Tatjana Macura


Tatjana Macura is a Serbian politician. She has served in the National Assembly of Serbia since 2016, initially as a member of the anti-establishment and reformist It's Enough – Restart association, better known in English by the name "Enough Is Enough." On April 12, 2018, Macura announced her resignation from the association. She is now part of a three-member presidency of the Party of Modern Serbia.

Early life and career

Macura was born and raised in Zemun, Belgrade, then a part of the Socialist Republic of Serbia in the Socialist Federal Republic of Yugoslavia. She is a professional economist and entrepreneur, with experience in the telecommunications sector.

Parliamentarian

Macura received the sixth position on the It's enough – Restart electoral list in the 2014 Serbian parliamentary election. The list did not cross the electoral threshold to win representation in the assembly.
She received the sixteenth position on the association's list for the 2016 election and was this time elected when the list won sixteen mandates.
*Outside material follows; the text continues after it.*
-10.2], "r²SCAN-D4": [-22.6, -16.1, -11.7], "ωB97M(2)": [-20.0, -14.1, -10.0], "CCSD(T)": [-18.8, -13.1, -9.2]}}, "B2H6": {"fastest_at_400_°C": "BH3 → BH + H2", "doubts": ["These are the rates of the route through single BH3 alone, and neither the vapour's rate nor a ceiling on it: at 300 °C it's mostly oligomers, which may decompose far faster by themselves.", "The splitting of B2H6 isn't counted as decomposition. In ωB97M-V, under 0.1% of the formula units in 10 Pa are single BH3 at 100 °C, and 12.3% at 400 °C. The total lacks their reactions with each other, and the oligomers' own channels."], "log10 of the calculated channels' forward rate per second at 200, 300 and 400 °C": {"ωB97M-V": [-31.9, -23.5, -17.6], "PBE0-D3(BJ)": [-34.6, -25.7, -19.4], "r²SCAN-D4": [-33.9, -25.1, -19.0], "ωB97M(2)": [-32.9, -24.3, -18.2], "CCSD(T)": [-30.6, -22.4, -16.6]}}}}, "simulated_growth": {"about": "Simulated every 25 °C. Growth is the metal's atoms a nm² in the last cycle, and counts from 0.15. It's unlimited, as in chemical vapour deposition, if it's over 30 or if a dose of the precursor by itself still deposits over a quarter as much after 200 to 1,600 s of it, on the shared steps, which lack any traps that this cycle's add. That deposit may then still be changing, by tenfold or more. What one reactant deposits otherwise is named at about that share, and etching is a net loss of the metal. Such rates assume an endless supply of gas. Self-limited growth needn't be saturated, since the cycle may clear the residues that stop a reactant by itself: in one such cycle, a tenfold dose of Al(CH3)3 gave 2 to 7 times as much Al at 300 to 500 °C. A window is where growth is self-limited, the metal's share of the deposit is within 9 at.% of the film's, the precursor doesn't go on depositing with its residues, and no foreign solid is named. One is named only if it's favoured at the end of every dose (in unlimited growth, of the precursor's), among the elements and the incomplete set of compounds, nearly all binary, that were calculated. The face also has to hold over one atom a nm² of each of its foreign elements, even if only in whole ligands, so a solid may be favoured within a window too. Of several, the one that gains most for each of its atoms is named, though another may be more stable. That test can rest on a trace of adatoms, whose chemical potential is numerically unsure by 0.3 eV or more, and which may be far too few for that solid to grow. All four functionals put every checked deposition from a halide, a carbonyl or RuO4 too far uphill, by about half of its enthalpy's mean size, so a lack of growth, or etching, may be false even where they agree.", "doubt": "MoCl3 leaves as fast as its vapour pressure in the model allows at 350 °C in rev-vdW-DF2; 350 to 400 °C in r²SCAN+rVV10; 375 °C in optB88-vdW. That rate is an upper bound, and the pressure can be several powers of ten off, so any etching, onset or end of growth there is unsure.", "rev-vdW-DF2": {"outcomes": {"50 to 75 °C": "no growth of Mo, with solid MoB2 favoured", "100 to 150 °C": "self-limited growth, with solid MoB2 favoured", "175 to 275 °C": "self-limited growth, with solid MoB favoured", "300 to 650 °C": "self-limited growth"}, "°C": [100, 150, 200, 250, 300, 350, 400], "Mo in a cycle": [0.23, 3.5, 9.5, 15, 19, 19, 19], "Mo from the precursor alone": [0, 0, 0.0067, 0.014, 0, 0, 0], "still_changing_in_the_last_cycle": "75 °C", "at_75_°C_where_the_cycles_give_no_growth": {"left_on_each_nm2": {"B*": 16, "H*": 13, "BCl*": 6.2, "MoCl4*": 3.5}, "most_limiting_step": "The face is still slowly filling with Cl, of which the doses remove less than they bring."}}, "r²SCAN+rVV10": {"outcomes": {"50 to 125 °C": "no growth of Mo, with solid MoB2 favoured", "150 °C": "self-limited growth, with solid MoB2 favoured", "175 to 350 °C": "self-limited growth, with solid MoB favoured", "375 to 650 °C": "self-limited growth"}, "°C": [100, 150, 200, 250, 300, 350, 400], "Mo in a cycle": [0.0079, 1.0, 4.2, 8.1, 12, 18, 19], "Mo from the precursor alone": [0, 0, 0, 0.0094, 0.0062, 0, 0], "still_changing_in_the_last_cycle": "100 °C", "at_125_°C_where_the_cycles_give_no_growth": {"left_on_each_nm2": {"B*": 16, "H*": 14, "BCl*": 6.9, "MoCl4*": 3.2}, "most_limiting_step": "BCl2* + Cl* → BCl3*, in the dose and purge of B2H6. Its barrier on the bare face is 1.15 eV. Made ten times faster both ways, it raises the growth a few cycles later from 0.11 to 0.22, the most of 7 tried that pile up no residue. Over the last 20 of 200 more cycles the mean growth is 0.23 with that haste, and 0.11 without."}}, "optB88-vdW": {"outcomes": {"50 to 75 °C": "no growth of Mo, with solid MoB2 favoured", "100 to 175 °C": "self-limited growth, with solid MoB2 favoured", "200 to 250 °C": "self-limited growth, with solid MoB favoured", "275 to 650 °C": "self-limited growth"}, "°C": [100, 150, 200, 250, 300, 350, 400], "Mo in a cycle": [0.26, 3.4, 8.8, 16, 19, 19, 19], "Mo from the precursor alone": [0, 0, 0.007, 0.012, 0, 0, 0], "still_changing_in_the_last_cycle": "75 °C", "at_75_°C_where_the_cycles_give_no_growth": {"left_on_each_nm2": {"B*": 14, "H*": 9.4, "BCl*": 8.7, "MoCl4*": 3.5}, "most_limiting_step": "BCl2* + Cl* → BCl3*, in the dose and purge of B2H6. Its barrier on the bare face is 1.04 eV. Made ten times faster both ways, it raises the growth a few cycles later from 0.019 to 0.029, the most of 1 tried that pile up no residue. Over the last 20 of 200 more cycles the mean growth is 0.028 with that haste, and 0.017 without."}}, "RPBE": {"outcomes": {"50 °C": "no growth of Mo, with solid MoB favoured", "75 to 150 °C": "self-limited growth, with solid MoB favoured", "175 to 475 °C": "self-limited growth", "500 to 650 °C": "etching"}, "°C": [100, 150, 200, 250, 300, 350, 400], "Mo in a cycle": [0.59, 17, 18, 18, 18, 19, 17], "Mo from the precursor alone": [0, 0, 0, 0, 0, -0.083, -1.9], "at_50_°C_where_the_cycles_give_no_growth": {"left_on_each_nm2": {"B*": 23, "H*": 7.3, "Cl*": 7.2, "BCl*": 0.1}}}, "rev-vdW-DF2, if every adsorbate crowds every other": {"50 °C": "no growth of Mo, with solid MoB favoured", "75 °C": "no growth of Mo, with solid MoB2 favoured", "100 to 250 °C": "no growth of Mo, with solid MoB favoured", "275 to 325 °C": "no growth of Mo, with solid MoB2 favoured", "350 °C": "self-limited growth", "375 to 650 °C": "no growth of Mo, with solid MoB2 favoured"}, "rev-vdW-DF2, if a metal atom can join or leave the film with one halogen, as at a kink": {"50 to 75 °C": "no growth of Mo, with solid MoB2 favoured", "100 °C": "self-limited growth, with solid MoB2 favoured", "125 °C": "self-limited growth, with solid MoB favoured", "150 °C": "self-limited growth, with solid MoB2 favoured", "175 to 250 °C": "self-limited growth, with solid MoB favoured", "275 to 650 °C": "self-limited growth"}}, "one_simulated_cycle": {"about": "Cycle 3 of rev-vdW-DF2's simulation at 350 °C, on each nm². Only the largest amounts are given.", "doses": [{"dose": "MoCl4", "gases_given_off_less_taken_up": {"BCl3(g)": 24, "MoCl4(g)": -19, "MoCl3(g)": 0.079}, "left_after_its_purge": {"Cl*": 9.2, "BCl3*": 0.059}}, {"dose": "B2H6", "gases_given_off_less_taken_up": {"H2(g)": 38, "B2H6(g)": -12, "BH3(g)": -2.4, "BCl3(g)": 0.81, "BHCl2(g)": 0.58, "BH2Cl(g)": 0.04}, "left_after_its_purge": {"B*": 24, "Cl*": 5.8}}]}, "simulated_window_up_to_400_°C": {"rev-vdW-DF2": "300 to 400 °C", "r²SCAN+rVV10": "375 to 400 °C", "optB88-vdW": "275 to 400 °C", "RPBE": "175 to 400 °C", "agreement": "All have one, and share 375 to 400 °C.", "rev-vdW-DF2, if every adsorbate crowds every other": "350 °C", "rev-vdW-DF2, if the steps whose tops weren't found have no barrier": "300 to 400 °C", "rev-vdW-DF2, if a metal atom can join or leave the film with one halogen, as at a kink": "275 to 400 °C", "caveat": "Within rev-vdW-DF2's window, a long dose of the precursor by itself favours solid MoCl2. It might go on decomposing on that solid, which the model can't show, so a real window may end far lower.", "solids_within_a_cycle": "At 350 °C rev-vdW-DF2 favours solid B after B2H6, by 2.54 eV an atom. The model keeps such atoms on top, for another dose to remove, so a real film may be less pure, or that solid.", "self-limited growth, without the window's other conditions": {"rev-vdW-DF2": "100 to 400 °C", "r²SCAN+rVV10": "150 to 400 °C", "optB88-vdW": "100 to 400 °C", "RPBE": "75 to 400 °C"}}}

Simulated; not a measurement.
{"material": "amorphous Mg₀.₅Ti₀.₅O₁.₀₉N₀.₂₇ on GaN", "family": "amorphous insulators on GaN and silicon carbide", "design": {"channel": "GaN", "host": "Mg", "guest": "Ti", "share": 0.5, "nitrogen": 0.2}, "what": "one cell of amorphous Mg₀.₅Ti₀.₅O₁.₀₉N₀.₂₇", "formula": "Mg25Ti25N14O54", "method": "Quenched from the melt with the learned potential PET-MAD, which also gave the vibrations, and relaxed with its cell in r²SCAN (our DFT code). The gap with vibrations is from one snapshot, so its difference from the gap at rest is noisy. A gap is at Γ. It passes over one filled level for every 20 anions, and up to as many empty ones that are spread over fewer than ten atoms. The optical permittivity is from r²SCAN in VASP.", "check_against_measurements": {"summary": "Barriers for holes were compared with 18 photoemission values from three groups, mostly of simple oxides on GaN. A change of insulator within one group's values was 0.63 eV off, against 1.03 eV for predicting no change, but among the metal oxides alone it was hardly better than predicting no change. Barriers for electrons failed the same check (1.6 eV off, no better than no change), and oxynitrides, the interface's own dipole and the other properties are unchecked.", "properties": {"barrier for holes": {"bar": "missed, with an error in a change of 0.63 eV, where 0.5 was allowed and predicting no change gives 1.03", "least_change_taken_as_resolved": "0.65 eV"}}, "failed": {"barrier for electrons": "an error in a change of 1.63 eV, against a bar of 0.50 and 1.60 for predicting no change"}}, "known_limit": "Against 12 measured cases on GaN and SiC, ten of this method's conduction edges were within about 0.8 eV, as often high as low. MgO's was about 3 eV too low, and that of an oxide of Al and Ti 1.5 eV too high. So a change in the barrier for electrons between insulators was no better than predicting none.", "caveats": ["By our own rule, a cell is partly crystallised if its cations' strongest Bragg peak is over half a perfect crystal's. Glassy ones have 0.15 to 0.4 of it, and some lie between.", "The hybrid's gaps of these glasses can miss those of real films by about 2 eV either way. Silica's is 9.9 eV against a measured 8.9 (Afanas'ev and Stesmans, 2000), and MgO's barriers on GaN are 2.3 eV for holes and 0.1 for electrons, against a measured 1.2 and 2.8 (Supardan and colleagues, 2019)."], "quench_ps": 14.4, "partly_crystallised": false, "density_g_cm3": 3.576, "optical_permittivity_zz": 5.083, "gap_ev": {"r2scan": 2.175, "hse06": 3.087, "dielectric_dependent_pbe0": 3.411, "dielectric_dependent_pbe0_with_vibrations": 3.278}, "cations": {"Mg": {"anions_around": 5.4, "median_bond_angstrom": 2.088}, "Ti": {"anions_around": 5.4, "median_bond_angstrom": 1.946}}, "largest_force_left_ev_angstrom": 0.043, "structure_from_learned_potential": {"lattice_angstrom": [[11.026, 0.0, 0.0], [0.0, 11.026, 0.0], [0.0, 0.0, 11.026]], "sites_fractional": [["O", 0.3273, 0.4564, 0.1921], ["Ti", 0.2906, 0.5241, 0.4524], ["O", 0.0111, 0.9777, 0.3907], ["O", 0.825, 0.0777, 0.7949], ["O", 0.497, 0.3796, 0.6661], ["N", 0.3021, 0.5834, 0.6135], ["Mg", 0.4778, 0.0571, 0.2564], ["Mg", 0.1994, 0.522, 0.7648], ["Ti", 0.1806, 0.9122, 0.0762], ["O", 0.683, 0.3577, 0.4181], ["O", 0.9258, 0.6303, 0.0436], ["Ti", 0.1464, 0.6769, 0.2438], ["Mg", 0.1315, 0.9054, 0.8181], ["O", 0.1963, 0.2624, 0.0321], ["Mg", 0.4914, 0.5594, 0.6176], ["Mg", 0.4322, 0.0429, 0.5155], ["Mg", 0.7702, 0.6591, 0.9285], ["Mg", 0.4302, 0.3289, 0.2629], ["Mg", 0.5861, 0.7827, 0.4596], ["O", 0.4085, 0.7461, 0.8444], ["O", 0.786, 0.441, 0.6755], ["O", 0.3677, 0.1587, 0.6483], ["Mg", 0.8149, 0.3368, 0.5354], ["O", 0.5536, 0.9362, 0.124], ["Mg", 0.536, 0.2621, 0.9775], ["O", 0.5152, 0.9686, 0.8006], ["Ti", 0.5738, 0.7741, 0.7637], ["Mg", 0.0928, 0.2742, 0.8801], ["Ti", 0.6722, 0.4501, 0.086], ["O", 0.5631, 0.6737, 0.3033], ["N", 0.0813, 0.0457, 0.1195], ["O", 0.967, 0.2938, 0.7426], ["Ti", 0.4558, 0.5968, 0.9221], ["O", 0.5694, 0.4507, 0.2178], ["Ti", 0.9217, 0.4688, 0.7626], ["Mg", 0.6523, 0.086, 0.7433], ["O", 0.4607, 0.9087, 0.3982], ["O", 0.387, 0.1982, 0.8825], ["N", 0.1626, 0.7125, 0.7932], ["Ti", 0.7148, 0.9815, 0.1676], ["Ti", 0.6471, 0.5327, 0.3822], ["Ti", 0.3618, 0.0341, 0.7968], ["N", 0.6743, 0.0912, 0.2974], ["O", 0.2529, 0.0149, 0.4326], ["O", 0.4526, 0.4684, 0.4143], ["N", 0.0627, 0.4856, 0.9091], ["N", 0.1213, 0.5616, 0.3785], ["O", 0.2159, 0.3383, 0.7457], ["O", 0.1687, 0.6476, 0.0774], ["Mg", 0.0758, 0.6458, 0.5406], ["Ti", 0.3068, 0.1407, 0.0525], ["O", 0.7918, 0.5968, 0.34], ["O", 0.4732, 0.7742, 0.6198], ["O", 0.9032, 0.671, 0.8015], ["O", 0.6999, 0.6202, 0.0884], ["O", 0.3028, 0.044, 0.1901], ["N", 0.0917, 0.1345, 0.5801], ["Ti", 0.0686, 0.6658, 0.9291], ["Ti", 0.7126, 0.0561, 0.4605], ["Mg", 0.6036, 0.7575, 0.144], ["Ti", 0.1388, 0.9716, 0.5678], ["O", 0.0647, 0.4014, 0.1696], ["Ti", 0.0904, 0.4, 0.3535], ["N", 0.3189, 0.6717, 0.326], ["O", 0.7985, 0.0464, 0.0426], ["Mg", 0.8882, 0.8325, 0.3841], ["O", 0.0541, 0.8539, 0.9717], ["O", 0.6418, 0.2369, 0.8364], ["O", 0.1315, 0.1974, 0.3081], ["O", 0.9092, 0.2051, 0.2526], ["O", 0.6831, 0.279, 0.0804], ["O", 0.9489, 0.2672, 0.0055], ["O", 0.9964, 0.9251, 0.6824], ["Ti", 0.9636, 0.1166, 0.7133], ["O", 0.6262, 0.7805, 0.9274], ["Mg", 0.6477, 0.4138, 0.7911], ["Mg", 0.5308, 0.2948, 0.5014], ["Mg", 0.0943, 0.3322, 0.6048], ["Ti", 0.8401, 0.6696, 0.1964], ["N", 0.2616, 0.9469, 0.6931], ["O", 0.4499, 0.6678, 0.0804], ["Mg", 0.2545, 0.1958, 0.4481], ["Ti", 0.1386, 0.0186, 0.29], ["O", 0.6296, 0.6095, 0.5213], ["Mg", 0.4738, 0.8796, 0.9696], ["O", 0.8348, 0.1499, 0.5348], ["Mg", 0.7824, 0.202, 0.9467], ["O", 0.5769, 0.5992, 0.7785], ["N", 0.1914, 0.8524, 0.2432], ["O", 0.8067, 0.4604, 0.9168], ["Mg", 0.9749, 0.1617, 0.424], ["Ti", 0.033, 0.221, 0.1519], ["O", 0.7221, 0.8269, 0.7002], ["Mg", 0.9555, 0.0106, 0.9773], ["O", 0.7352, 0.8951, 0.463], ["N", 0.2205, 0.3695, 0.4628], ["Ti", 0.8821, 0.7926, 0.6818], ["O", 0.593, 0.1053, 0.5687], ["O", 0.9733, 0.346, 0.4591], ["Ti", 0.9383, 0.4507, 0.0375], ["O", 0.9219, 0.7345, 0.5397], ["Ti", 0.4297, 0.5848, 0.2299], ["O", 0.5552, 0.4481, 0.9559], ["O", 0.9874, 0.7247, 0.267], ["O", 0.0636, 0.0894, 0.8464], ["Mg", 0.7415, 0.2664, 0.2541], ["N", 0.2039, 0.7943, 0.521], ["Ti", 0.2951, 0.7509, 0.6709], ["Mg", 0.2161, 0.4547, 0.0526], ["O", 0.4421, 0.21, 0.1208], ["O", 0.8262, 0.4394, 0.1649], ["O", 0.4279, 0.1936, 0.3894], ["Ti", 0.304, 0.8332, 0.3868], ["O", 0.3268, 0.5047, 0.9016], ["N", 0.7763, 0.8269, 0.2079], ["N", 0.2988, 0.9776, 0.9548], ["O", 0.0418, 0.5081, 0.6554], ["Ti", 0.3723, 0.2924, 0.7404]]}, "structure_after_r2scan": {"lattice_angstrom": [[11.231, -0.102, -0.119], [-0.102, 10.868, 0.146], [-0.119, 0.146, 10.902]], "sites_fractional": [["O", 0.3307, 0.4524, 0.1934], ["Ti", 0.2909, 0.527, 0.4592], ["O", 0.0145, 0.9734, 0.3961], ["O", 0.8316, 0.069, 0.7993], ["O", 0.5, 0.3824, 0.668], ["N", 0.31, 0.5784, 0.6235], ["Mg", 0.4757, 0.054, 0.2547], ["Mg", 0.1966, 0.5209, 0.7695], ["Ti", 0.1761, 0.9192, 0.0772], ["O", 0.6834, 0.3566, 0.4255], ["O", 0.9247, 0.6316, 0.0408], ["Ti", 0.1424, 0.6778, 0.2418], ["Mg", 0.135, 0.9102, 0.8188], ["O", 0.1977, 0.2627, 0.0311], ["Mg", 0.4965, 0.5661, 0.6199], ["Mg", 0.4336, 0.0407, 0.5173], ["Mg", 0.7633, 0.6569, 0.9175], ["Mg", 0.4366, 0.325, 0.2589], ["Mg", 0.5838, 0.7841, 0.4566], ["O", 0.4085, 0.7435, 0.8417], ["O", 0.7883, 0.4423, 0.6737], ["O", 0.3661, 0.1653, 0.6399], ["Mg", 0.8211, 0.3358, 0.5376], ["O", 0.5511, 0.9356, 0.1242], ["Mg", 0.5417, 0.2556, 0.9735], ["O", 0.512, 0.9701, 0.8003], ["Ti", 0.5725, 0.7819, 0.7658], ["Mg", 0.0899, 0.2756, 0.8806], ["Ti", 0.6687, 0.4476, 0.089], ["O", 0.5656, 0.6755, 0.301], ["N", 0.0729, 0.0445, 0.121], ["O", 0.9658, 0.2929, 0.7366], ["Ti", 0.4551, 0.5926, 0.924], ["O", 0.5733, 0.4466, 0.2225], ["Ti", 0.9241, 0.4729, 0.7591], ["Mg", 0.6585, 0.0786, 0.7488], ["O", 0.457, 0.9106, 0.3959], ["O", 0.3902, 0.2038, 0.8767], ["N", 0.1663, 0.7133, 0.7962], ["Ti", 0.7101, 0.9831, 0.167], ["Ti", 0.6493, 0.5342, 0.3859], ["Ti", 0.3626, 0.0369, 0.7939], ["N", 0.6733, 0.0915, 0.2994], ["O", 0.2517, 0.0142, 0.4336], ["O", 0.45, 0.4808, 0.415], ["N", 0.0574, 0.4854, 0.9076], ["N", 0.1231, 0.562, 0.3775], ["O", 0.2124, 0.3377, 0.7481], ["O", 0.166, 0.6447, 0.0779], ["Mg", 0.0658, 0.6483, 0.5301], ["Ti", 0.3104, 0.1457, 0.0482], ["O", 0.7921, 0.596, 0.3405], ["O", 0.4757, 0.7756, 0.618], ["O", 0.9034, 0.6732, 0.7965], ["O", 0.7038, 0.6185, 0.0835], ["O", 0.2959, 0.0489, 0.188], ["N", 0.0924, 0.1331, 0.5813], ["Ti", 0.0678, 0.6678, 0.9269], ["Ti", 0.7118, 0.0555, 0.4637], ["Mg", 0.6067, 0.7536, 0.1359], ["Ti", 0.1358, 0.9706, 0.5661], ["O", 0.0643, 0.4006, 0.1692], ["Ti", 0.0929, 0.3982, 0.3521], ["N", 0.3172, 0.6737, 0.3229], ["O", 0.7962, 0.0463, 0.0429], ["Mg", 0.8839, 0.8349, 0.3791], ["O", 0.0534, 0.8544, 0.9692], ["O", 0.6482, 0.2324, 0.8359], ["O", 0.1298, 0.1971, 0.31], ["O", 0.9083, 0.1992, 0.2535], ["O", 0.6855, 0.2767, 0.0814], ["O", 0.9489, 0.2661, 0.0028], ["O", 0.9987, 0.9216, 0.6815], ["Ti", 0.9648, 0.1153, 0.7127], ["O", 0.6221, 0.7859, 0.9326], ["Mg", 0.6519, 0.414, 0.7901], ["Mg", 0.5364, 0.2876, 0.5097], ["Mg", 0.0944, 0.3332, 0.6055], ["Ti", 0.841, 0.6701, 0.1943], ["N", 0.2642, 0.9474, 0.6909], ["O", 0.4505, 0.6667, 0.0792], ["Mg", 0.2599, 0.1961, 0.4519], ["Ti", 0.1367, 0.0198, 0.2919], ["O", 0.6343, 0.6125, 0.5239], ["Mg", 0.4644, 0.8727, 0.9728], ["O", 0.8383, 0.1462, 0.5353], ["Mg", 0.7851, 0.2053, 0.9488], ["O", 0.5828, 0.6037, 0.7838], ["N", 0.1902, 0.8542, 0.2432], ["O", 0.8056, 0.4598, 0.9133], ["Mg", 0.9758, 0.1585, 0.4243], ["Ti", 0.0283, 0.2191, 0.1517], ["O", 0.722, 0.8335, 0.7085], ["Mg", 0.9463, 0.0061, 0.9698], ["O", 0.7355, 0.8933, 0.4656], ["N", 0.2215, 0.3696, 0.4674], ["Ti", 0.8771, 0.7965, 0.6763], ["O", 0.5949, 0.1029, 0.5714], ["O", 0.9751, 0.3458, 0.4561], ["Ti", 0.9327, 0.4536, 0.0368], ["O", 0.9173, 0.7361, 0.5359], ["Ti", 0.4269, 0.5854, 0.2384], ["O", 0.5552, 0.4434, 0.9557], ["O", 0.9864, 0.7261, 0.2651], ["O", 0.0647, 0.0896, 0.8468], ["Mg", 0.7474, 0.2687, 0.2578], ["N", 0.2029, 0.7892, 0.5217], ["Ti", 0.2943, 0.747, 0.6754], ["Mg", 0.2142, 0.4542, 0.0561], ["O", 0.4487, 0.2061, 0.1191], ["O", 0.8273, 0.4363, 0.1668], ["O", 0.4299, 0.1938, 0.3905], ["Ti", 0.3018, 0.8332, 0.3888], ["O", 0.3253, 0.5018, 0.9068], ["N", 0.7757, 0.8273, 0.2065], ["N", 0.2963, 0.9817, 0.9534], ["O", 0.0429, 0.5113, 0.6516], ["Ti", 0.3677, 0.2995, 0.7338]]}, "run_times": ["r²SCAN and HSE06 on the channel's crystal in our DFT code (4 atoms): 11 s on 16 vCPUs (Intel Xeon).", "melt, quench and vibrations of the glass with PET-MAD, 6 runs (118 atoms): 1,905 to 3,547 s each on 4 vCPUs (AMD EPYC).", "r²SCAN relaxation of the glass in our DFT code, 6 runs (118 atoms): 216 to 549 s each on 16 vCPUs (AMD EPYC).", "levels of the glass in our DFT code, once with HSE06 and twice with dielectric-dependent PBE0, 6 runs (118 atoms): 353 to 634 s each on 16 vCPUs (AMD EPYC).", "melt and quench of the insulator on the channel with PET-MAD, 10 runs (299 atoms): 1,092 to 2,667 s each on 16 vCPUs (AMD EPYC).", "r²SCAN relaxation of the stack in our DFT code, 10 runs (389 atoms): 417 to 727 s each on 16 vCPUs (AMD EPYC, Intel Xeon)."]}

The election was won by the Serbian Progressive Party and its allies, and DJB served in opposition.
DJB founder Saša Radulović resigned as the association's president in early 2018. Macura announced on 2 April 2018 that she would seek to become his successor, running on a platform that opposed many the party's recent decisions. On 12 April, however, she both ended her leadership bid and announced her resignation from the association. One week later, she joined with four other former DJB delegates to announce the formation of the Free MPs parliamentary group, with herself as the group's leader.
All members of the Free MPs parliamentary group also joined a new political group called the Movement of the Center. In December 2018, this group merged with the Social Democratic Alliance to create the Party of Modern Serbia. Macura was chosen as an inaugural member of the group's three-member collective presidency.
Before leaving DJB, Macura was a member of the committee on human and minority rights and gender equality, the culture and information committee, and the committee on the rights of the child, and a deputy member of the committee on labour, social issues, social inclusion, and policy reduction. She is currently a member of Serbia's parliamentary friendship groups with Austria, Bosnia and Herzegovina, Croatia, Germany, and Montenegro.